• _Exercise_
All lines from the one with "volume: 17 Å³ per atom" to the end of the entries below must be written out exactly. Leave out any other line.

** Opening Stored data block **

First-principles data

## Mg3AuN (Pm-3m, cubic)
DFT-r2SCAN results
volume: 15 Å³ per atom

## montroydite (mercuric oxide)
rVV10 results
volume: 17 Å³ per atom
experiment: volume 16.07 Å³/atom (diffraction)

** Closing Stored data block **

• _Answer box_
volume: 17 Å³ per atom
experiment: volume 16.07 Å³/atom (diffraction)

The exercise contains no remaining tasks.